**** Excerpt provided ****
0

Imagine I have the following dictionary.For every record (row of data), I want to merge the dictionaries of sub fields into a single dictionary. So in the end I have a list of dictionaries. One per each record.

Data = [{'Name': 'bob', 'age': '40’}
        {'Name': 'tom', 'age': '30’},
        {'Country’: 'US', 'City': ‘Boston’},
        {'Country’: 'US', 'City': ‘New York},
        {'Email’: 'bob@fake.com', 'Phone': ‘bob phone'},
        {'Email’: 'tom@fake.com', 'Phone': ‘none'}]
               
Output = [
{'Name': 'bob', 'age': '40’,'Country’: 'US', 'City': ‘Boston’,'Email’: 'bob@fake.com', 'Phone': ‘bob phone'},
{'Name': 'tom', 'age': '30’,'Country’: 'US', 'City': ‘New York', 'Email’: 'tom@fake.com', 'Phone': ‘none'}
]

1 Answers1

1

Related: How do I merge a list of dicts into a single dict?

I understand you know which dictionary relates to Bob and which dictionary relates to Tom by their position: dictionaries at even positions relate to Bob, while dictionaries at odd positions relate to Tom.

You can check whether a number is odd or even using % 2:

Data = [{'Name': 'bob', 'age': '40'},
        {'Name': 'tom', 'age': '30'},
        {'Country': 'US', 'City': 'Boston'},
        {'Country': 'US', 'City': 'New York'},
        {'Email': 'bob@fake.com', 'Phone': 'bob phone'},
        {'Email': 'tom@fake.com', 'Phone': 'none'}]
bob_dict = {}
tom_dict = {}
for i,d in enumerate(Data):
  if i % 2 == 0:
    bob_dict.update(d)
  else:
    tom_dict.update(d)
Output=[bob_dict, tom_dict]

Or alternatively:

Output = [{}, {}]
for i, d in enumerate(Data):
  Output[i%2].update(d)
****
*Task goal:*
Use the forum thread on merging dictionaries to answer these questions.
(a) Which city is paired with Tom in the desired "Output" list?
(b) According to the reply, dictionaries at which positions relate to Bob?
(c) What expression does the reply give for checking whether a number is odd or even?
**** Provided material ****
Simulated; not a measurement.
{"formula": "SiC", "space_group": "R3m", "property": "point defect", "of": {"defect": "B on Si's site", "site": ["Si", "3a", 0, 0, 0.7084]}, "method": {"name": "DD-RSH-CAM supercell at one k-point, with the atoms held where r²SCAN left them after a search in PBEsol, and corrected for its size", "program": "VASP 6.6.1, with our DFT code for the band gap and the permittivities, and pydefect 0.10.1 for the correction", "known_error": "Four deep acceptors' levels were 0.4 to 1.2 eV deeper than measured."}, "notes": ["The remaining notes are on the crystal's structure and ground state.", "The gap in r²SCAN is typically 20 to 30% too narrow, by our tests."], "caution": "Some of these results are doubtful; see the notes after them.", "values": {"stable_charges": null, "transition_levels": null}, "structure": {"cell": {"a": 3.079, "c": 60.41}, "sites": [["Si", "3a", 0, 0, 0], ["Si", "3a", 0, 0, 0.0834], ["Si", "3a", 0, 0, 0.2083], ["Si", "3a", 0, 0, 0.2917], ["Si", "3a", 0, 0, 0.4584], ["Si", "3a", 0, 0, 0.5833], ["Si", "3a", 0, 0, 0.7084], ["Si", "3a", 0, 0, 0.8333], ["C", "3a", 0, 0, 0.0312], ["C", "3a", 0, 0, 0.1146], ["C", "3a", 0, 0, 0.2395], ["C", "3a", 0, 0, 0.3229], ["C", "3a", 0, 0, 0.4896], ["C", "3a", 0, 0, 0.6147], ["C", "3a", 0, 0, 0.7397], ["C", "3a", 0, 0, 0.8646]], "relaxed_in": "r²SCAN", "starting_structure": "a measured one from the Crystallography Open Database"}, "ground_state": {"method": "r²SCAN", "program": "our DFT code", "energy_above_hull_meV_per_atom": 0, "magnetic_order": "none"}, "notes_on_the_results": {"notes": ["Charges from +1 to −1 were calculated, in a supercell of 144 atoms whose images lie 9.2 Å apart. There, at one mean-value k-point, away from Γ, VASP relaxed ten defect structures with PBEsol, and then, with r²SCAN, the best at each charge that the defect held. A relaxation stops, often at its first step in the second functional, once it is predicted to gain under 4 meV more in the first or 8 meV in the second, and that gain is counted. One that runs out of steps may have up to 50 meV left. The size correction (after Kumagai and Oba) uses a static permittivity of 9.8 to 10.1 by axis. Of three sites it is on the one that is lowest at a charge of −1, by 0.03 and 0.05 eV in PBEsol. Its other charges were started only there, and on another site its levels may differ. Of the eight sites that Si has, only three were calculated.", "VASP then ran DD-RSH-CAM on three of the defect's structures and on the perfect cell, with the atoms held. Those are the states that were stable in r²SCAN or might become so, and the hybrid hasn't tested any other charge. The valence-band top is the perfect cell's highest level, moved by r²SCAN's step from its k-point to the true top, and the gap of 2.8 eV is DD-RSH-CAM's by our DFT code. DD-RSH-CAM's share of exact exchange falls from 100% at short range to 15% at long range, which is the inverse of the crystal's electronic permittivity, and is half way between at 0.3 Å.", "Its levels in DD-RSH-CAM aren't settled, since at a charge of +1 a carrier has a wide orbital, which in so small a cell gains up to 0.2 eV too much by exchange with itself.", "Counting from the valence-band top, the study from r²SCAN's energies, in HSE06's gap of 2.6 eV, has (0/−1) shallow, about 0.15 eV from the valence-band top by a hydrogen-like model. Not all of that study's levels are settled.", "These further numbers aren't settled. By DD-RSH-CAM's own states, at +1, 0 and −1, (+1/0) lies 0.13 eV above the valence-band top, and (0/−1) lies 0.60 eV above the valence-band top. The energy of so spread a hole depends on the cell. At its one k-point, the perfect crystal's highest filled level lies 0.23 eV below the valence-band top, and the hole gains up to 0.24 eV by exchange with itself."]}, "run_times": {"this_property": ["Our DFT code, r²SCAN DFPT permittivity and Born charges with their ground state (16 atoms, 64 k-points, further k-points of its own for the field's response): 16 s on 16 vCPUs (AMD EPYC).", "Our DFT code, RPA@r²SCAN dielectric matrix at one q-point with its ground state (16 atoms, 16 k-points, 690 empty bands, 150 eV screening cutoff): 20 s on 16 vCPUs (AMD EPYC).", "Our DFT code, DD-RSH-CAM single point (16 atoms, 64 k-points): 18 s on 16 vCPUs (AMD EPYC).", "Our DFT code, DD-RSH-CAM's screened stand-in single point with band energies (16 atoms, 64 k-points, bands at 1 k-point): 31 s on 16 vCPUs (Intel Xeon).", "Our DFT code, r²SCAN single point (16 atoms, 64 k-points): 6 s on 4 vCPUs (Intel Xeon 6975P-C).", "Our DFT code, HSE06 single point with band energies (16 atoms, 64 k-points, bands at 1 k-point): 32 s on 16 vCPUs (Intel Xeon).", "Our DFT code, r²SCAN single point with band energies (16 atoms, 121 k-points, bands at 4 k-points): 5 s on 4 vCPUs (AMD EPYC 9R45).", "Our DFT code, r²SCAN DFPT Γ-point phonons, permittivity and Born charges with their ground state (16 atoms, 64 k-points, further k-points of its own for the field's response): 25 s on 16 vCPUs (AMD EPYC).", "pydefect, finite-size charge corrections, 13 runs: 2 to 4 s each on 4 vCPUs (AMD EPYC), summing to 36 s.", "Its runs, timed or not, include those on the perfect crystal, and the semilocal search for the defect's structures."]}}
****
*Task answer:*
(a) New York
(b) Even positions
(c) % 2